Analysts attributed the market’s upward momentum, observed earlier during the day, primarily to buying by local mutual funds.
In a key development, repatriation of profits and dividends by foreign investors rose sharply 27% in the first half of the current fiscal year (FY26), highlighting stronger earnings outflows from Pakistan. The State Bank of Pakistan (SBP) on Tuesday reported that foreign companies operating in the country repatriated $1.559 billion in profits and dividends during July-December of FY26 compared to $1.226 billion in the same period last year (FY25).

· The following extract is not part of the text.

1. chromium diphosphide (space group C2/c): r²SCAN maximum atomic magnetic moment μ_max 2.08 μ_B, saturation magnetization 0.00 T, abs(P(E_F)) 0.0 %, magnetic energy difference ΔE = E_other − E_FM (lowest-energy other order) -45 meV per magnetic atom
2. Ti2O2N (space group P-3m1): r2SCAN+rVV10 (remark: the magnetic order is undecided) maximum atomic magnetic moment μ_max 0.18 μ_B, saturation magnetization 0.13 T, abs(P(E_F)) 10 %, magnetic energy difference ΔE = E_other − E_FM (lowest-energy other order) 0.0 meV per magnetic atom
3. Fe₃Ru₄Ge (space group Im3̄m): r²SCAN maximum atomic magnetic moment μ_max 3.18 μ_B, saturation magnetization 0.00 T, abs(P(E_F)) 0.0 %, magnetic energy difference ΔE = E_other − E_FM (lowest-energy other order) -81 meV per magnetic atom
4. VMnFeNi (space group F4̄3m): r²SCAN maximum atomic magnetic moment μ_max 3.51 μ_B, saturation magnetization 1.19 T, abs(P(E_F)) 23 %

On Tuesday, the PSX concluded trading on a positive note as benchmark indices extended gains amid sustained investor participation. The KSE-100 Index advanced by 860.09 points, or 0.46%, to close at 188,621.78 points.
Globally, Asian stocks extended their losses for a third session on Wednesday, undone by heightened tensions over US threats to acquire Greenland ahead of President Donald Trump’s Davos speech, while a global bond rout appeared to slow for now.
Fears of offshore selling of US assets – the so-called “Sell America” trade that emerged after last year’s “Liberation Day” tariff announcements in April – gripped markets as Wall Street tumbled over 2% overnight and the US dollar suffered its biggest fall in over a month.
That sent investors fleeing to the safety of gold and silver, which both notched record highs.
Trump, however, doubled down on his rhetoric over Greenland, saying there was “no going back” on his goal to control the island, refusing to rule out taking it by force. His threat of tariffs on Europe has also rekindled fears of a global trade war.
The European Union will convene an emergency summit in Brussels on Thursday to discuss the matter, with the long-standing US-EU alliance clearly at risk.
All eyes are now on the World Economic Forum in Davos where Trump is due to deliver a speech on Wednesday.
In early trade, MSCI’s broadest index of Asia-Pacific shares outside Japan fell 0.3%. Japan’s Nikkei slumped 1.2%, down for the fifth straight day.